Solve for (x) to 3 decimal places.

1. ln(x+5)=ln(x-1)-ln(x+1)

2. 2.43 times 10^x=1.84

3. log base 3(-9)=x (in this problem I don't think it's possible because I've tried many times and can't find 3 to the ___ power that will give me a negative 9)

Thanks again for your Help!

 

[Matt]

Hi Danielle,

3. log base 3(-9)=x (in this problem I don't think it's possible because I've tried many times and can't find 3 to the ___ power that will give me a negative 9)

That's right, it's not possible. Namely because the argument of any logarithm must be positive. If there is a negative number in the argument (in this case -9), then the logarithm is undefined (in ther words, x is undefined since the argument of the logarithm, -9, is negative).

 

[ChaoticLlama]

1. ln(x+5)=ln(x-1)-ln(x+1)

Hint: ln(a/b) = ln(a) - ln(b)

2.
2.43 * 10^x = 1.84

10^x = 0.757201

x = log(0.757201)

x = -0.1207884

 

[soroban]

Hello, Danielle058!

Solve for (x) to 3 decimal places.

1. ln(x + 5) = ln(x - 1) - ln(x + 1)

We have: . ln(x + 5 ) + ln(x + 1) .= .ln(x - 1)
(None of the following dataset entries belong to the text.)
DFT results

Compound & Symmetry & Case & Method & Remark & Result \\
\hline
gas-phase reaction [Y(NHtBu)3]2 → 2 Y(NHtBu)3 & - & - & a collision-limit estimate on r2SCAN-D4//PBE0-D3(BJ) & not checked against measurements & log₁₀ of the upper-bound high-pressure-limit rate coefficient in s⁻¹ at 200 °C -6.9; log₁₀ of the upper-bound high-pressure-limit rate coefficient in s⁻¹ at 300 °C -2.2; log₁₀ of the upper-bound high-pressure-limit rate coefficient in s⁻¹ at 400 °C 1.1 \\
lithium tantalate & R3c, No. 161 & LiNbO3-type structure, in tension along [0001], other stresses relaxed & r2SCAN & on a k-mesh that may miss the band edges; past the first instability in r2SCAN & theoretical band gap at 15% tensile strain 4.28 eV; theoretical band gap at 17.5% tensile strain 4.37 eV; theoretical band gap at 20% tensile strain 4.42 eV; theoretical band gap at 22.5% tensile strain 4.46 eV; theoretical band gap at 25% tensile strain 4.51 eV; theoretical band gap at 27.5% tensile strain 4.58 eV \\
gas-phase dissociative electron attachment e⁻ + (SiMeCl2)2 → CH3SiCl2SiCl2CH2 + H⁻ & - & parent molecule: 1,1,2,2-tetrachloro-1,2-dimethyldisilane & CCSD(T)//ωB97X-D3(BJ) & not checked against measurements & thermodynamic threshold energy at 0 K 3.61 eV \\
CH$_{3}$NHC* → CH$_{2}$NHC* + H* on Ni(111) & - & - & r2SCAN+rVV10//rev-vdW-DF2 & not checked against measurements & surface reaction energy ΔE, each adsorbate in its own cell 0.57 eV \\
electron-attachment-induced cleavage of vapor-phase In(O)H into neutral InO and the atomic hydrogen anion & - & - & PBE0-D3(BJ)//ωB97X-D3(BJ) & not checked against measurements & thermodynamic threshold energy at 0 K 1.73 eV \\
a-In–Ga–Zn–O with cation ratio In:Ga:Zn = 1:1:4 & - & O atom (bonded to 1 In and 2 Zn; 3.36 Å from the defect) at an O vacancy (charge 0; the missing O was bonded to 1 In, 1 Ga and 1 Zn; nearest metals In at 1.1 Å, Zn at 1.8 Å, Ga at 2.9 Å, Zn at 3.1 Å and Zn at 3.3 Å) & LAK on r2SCAN geometries & such values missed their lab check; a learned potential made the glass & ¹⁷O QCC (C_Q) 3.77 MHz \\
free-standing Hf$_{0.5}$Zr$_{0.5}$O$_{2}$ slab (parent phase: monoclinic P21/c, orientation: (011), cation layers: 8) & - & Hf and Zr in alternate planes, with 5 H2O taken up on each face per 38 Å² cell & r2SCAN+rVV10 & not checked against measurements; some molecules are loosely bound and turn easily; sensitive to the arrangement of H; the k-mesh can miss a band edge & average ionization potential of the two surfaces 5.87 eV; mean electron affinity of the two faces 1.46 eV; theoretical bandgap (counting any surface states) 4.41 eV \\
gas-phase reaction CuCp(NH3) → CuCp + NH3 & - & - & a collision-limit estimate on CCSD(T)//PBE0-D3(BJ) & not checked against measurements & log₁₀ of the upper-bound high-pressure-limit rate coefficient in s⁻¹ at 200 °C -1.9; log₁₀ of the upper-bound high-pressure-limit rate coefficient in s⁻¹ at 300 °C 1.2; log₁₀ of the upper-bound high-pressure-limit rate coefficient in s⁻¹ at 400 °C 3.3 \\
the product complex of the gas-phase ligand exchange MoCp2Cl2 + AlH3 → MoHCp2Cl + AlH2Cl & - & singlet & PBE0-D3(BJ)//ωB97X-D3(BJ) & not checked against measurements & relative enthalpy at 298 K (vs. separated reactants) -242.5 kJ/mol \\
the aqueous conversion of [InF(H2O)5]²⁺ (octahedral, singlet) to [InF(H2O)7]²⁺ (square antiprismatic, singlet) & - & balanced by liquid water & ωB97M-V/SMD//B3LYP-D4 with 12 explicit outer waters and a learned potential's vibrations & not checked against measurements; unsure by about 10 kJ/mol & standard Gibbs energy change at 25 °C 41.0 kJ/mol \\
amorphous Si2N2O with 1.7 NH2, 3.4 OH and 3.4 NH per nm² & - & reaction N-H* + PCl3 → N-PCl2* + HCl, 1.18 nm² cell, gas at 10 Pa & transition-state theory on r2SCAN+rVV10 & this method missed its lab check on sticking probabilities; its edge-sharing tetrahedra may be unusually reactive; one patch of a glass that a learned potential made; the adsorbed by-product has given its proton to another atom; the saddle covers only part of the step; the slab has a lower form & log10 of the backward rate constant (s⁻¹) at 250 °C -0.4 \\
Ir(111)-(2×2)-O (θ = 1/4, fcc sites) & - & surface Ir atom (bonded to H and 9 Ir, and to C of the adsorbate; 1.1 Å below the adsorbate-free surface's top heavy atom) beside reacted Ta(NMe2)5 (split into C10H28N5Ta (on Ir and O) and 2 × H (on Ir)), coverage 0.98 per nm² & RPBE ΔSCF on r2SCAN+rVV10 geometries & its lab check passed, but had no case like this; other products may be lower & binding energy E$_{b}$ of the iridium 4f7/2 level with respect to the Fermi energy after calibration to one experimental line 60.26 eV; Ir 4f7/2 binding energy shift relative to the substrate peak -0.54 eV \\
gas-phase reaction SbI3 → SbI2 + I & - & - & ωB97M-V//PBE0-D3(BJ) & - & bond strength as the dissociation enthalpy at T = 298 K 183.3 kJ/mol; Gibbs free energy of reaction at 298 K and 1 bar 142 kJ/mol; Gibbs free energy of reaction at 500 K and 1 bar 112 kJ/mol; Gibbs free energy of reaction at 700 K and 1 bar 83 kJ/mol \\
a-In–Ga–Zn–O with cation ratio In:Ga:Zn = 1:4:1 & - & Ga atom (bonded to 4 O; 3.38 Å from the defect) at an O vacancy holding one H (charge +1; as H on metal; the missing O was bonded to 1 In and 2 Ga; nearest metals Zn at 2.0 Å, In at 2.3 Å, Ga at 2.7 Å, Ga at 3.1 Å and Ga at 3.4 Å) & r2SCAN & such values missed their lab check; a learned potential made the glass; includes a lasting rearrangement of the glass & ⁷¹Ga quadrupolar coupling constant C_Q -10.2 MHz; EFG tensor asymmetry 0.44 \\
beta-silicon nitride & - & Vac$_{N}$, charge -3, on the N site with 3 Si at 1.73 to 1.74 Å, atom: Si with 3 N at 1.84 to 1.87 Å and 1 Si at 2.44 Å, 1.5 Å from the defect & r2SCAN & the vacancy's electrons may be shared out unevenly & ground-state Bader charge of Si 1.69 e; Bader charge difference Δq of Si (defective minus pristine crystal) -1.39 e \\
low-density amorphous InGaZnO$_{4}$ (mass density 4.75 g/cm³) containing an O_i defect & - & at a site where it rests at charge 0 as a peroxide ion, with O bonded to Zn at 1.92 Å, In at 2.20 Å, and O bonded to In at 2.14 Å, In at 2.31 Å & DD-PBE0 & a learned potential made the glass; not checked against measurements, and a related check on crystals missed; one site in one model; includes a lasting rearrangement of the glass & (0/-2) transition level below the conduction band 1.33 eV; (0/-2) transition level above the valence band 2.99 eV \\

Now use the log property: . ln(a) + ln(b) .= .ln(ab)

[But I got two extraneous roots . . . the equation has <u>no</u> solutions.]

 

[Danielle058]

hm.. still need some help

:? Alright, still need a little help on this please, if anyone knows..
I get ln(x^2+6x+5)=ln(x-1) but how do you solve from there? Can you cancel out the In's and make it x^2+6x+5=x-1 and solve for x from there? Or.. what do u do in order to get the answers that you came too?

Thanks so much again.

Danielle.

 

[ChaoticLlama]

For the equation

ln(x^2+6x+5)=ln(x-1)

'Cancel' Is not the term to use. I hope you truely understand what to do, but if not here is a short explanation.

e^(ln(a)) = a

as does

ln(e^a) = a

So in effect, you are not 'cancelling' but you are raising the equation as a power of e. So you go like this

e^[ln(x^2+6x+5)] = e^[ln(x-1)]

x^2+6x+5 = x-1

TECHNICALLY you are 'cancelling' the lns, but that is a very unmathematical why to think about it.